# [The problem]
The line containing "Ga2SeS in P-3m1, at" marks the end, so write out exactly every line from the top of the entries below through that one.

+---+

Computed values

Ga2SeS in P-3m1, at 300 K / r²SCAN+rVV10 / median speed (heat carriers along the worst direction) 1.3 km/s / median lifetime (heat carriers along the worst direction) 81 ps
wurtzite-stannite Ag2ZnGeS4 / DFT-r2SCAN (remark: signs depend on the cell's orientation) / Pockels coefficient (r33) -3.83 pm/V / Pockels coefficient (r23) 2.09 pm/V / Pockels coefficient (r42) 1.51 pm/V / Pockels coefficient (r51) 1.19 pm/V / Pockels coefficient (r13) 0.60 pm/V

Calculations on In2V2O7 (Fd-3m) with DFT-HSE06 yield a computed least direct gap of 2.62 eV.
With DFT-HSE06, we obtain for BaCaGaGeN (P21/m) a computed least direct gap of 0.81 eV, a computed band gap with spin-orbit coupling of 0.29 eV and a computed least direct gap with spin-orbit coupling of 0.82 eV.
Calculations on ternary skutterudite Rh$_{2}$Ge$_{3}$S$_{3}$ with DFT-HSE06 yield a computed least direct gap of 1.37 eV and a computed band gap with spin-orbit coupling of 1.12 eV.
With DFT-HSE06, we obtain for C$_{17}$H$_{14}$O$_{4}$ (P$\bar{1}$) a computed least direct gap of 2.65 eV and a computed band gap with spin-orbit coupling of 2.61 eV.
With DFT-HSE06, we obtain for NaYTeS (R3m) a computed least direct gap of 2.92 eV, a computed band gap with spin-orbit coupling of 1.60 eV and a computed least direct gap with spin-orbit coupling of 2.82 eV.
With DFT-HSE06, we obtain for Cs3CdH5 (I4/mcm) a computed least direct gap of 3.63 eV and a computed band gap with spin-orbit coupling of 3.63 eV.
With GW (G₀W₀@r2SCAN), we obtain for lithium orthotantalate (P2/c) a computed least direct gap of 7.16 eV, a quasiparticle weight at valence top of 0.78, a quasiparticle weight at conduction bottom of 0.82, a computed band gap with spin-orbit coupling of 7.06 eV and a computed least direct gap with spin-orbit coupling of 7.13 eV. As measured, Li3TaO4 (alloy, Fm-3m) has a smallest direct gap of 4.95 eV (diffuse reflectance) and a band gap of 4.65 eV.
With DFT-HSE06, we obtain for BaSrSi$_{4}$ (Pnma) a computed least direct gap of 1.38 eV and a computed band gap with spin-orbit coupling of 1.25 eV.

+---+

# [Finished task]
Computed values

Ga2SeS in P-3m1, at 300 K / r²SCAN+rVV10 / median speed (heat carriers along the worst direction) 1.3 km/s / median lifetime (heat carriers along the worst direction) 81 ps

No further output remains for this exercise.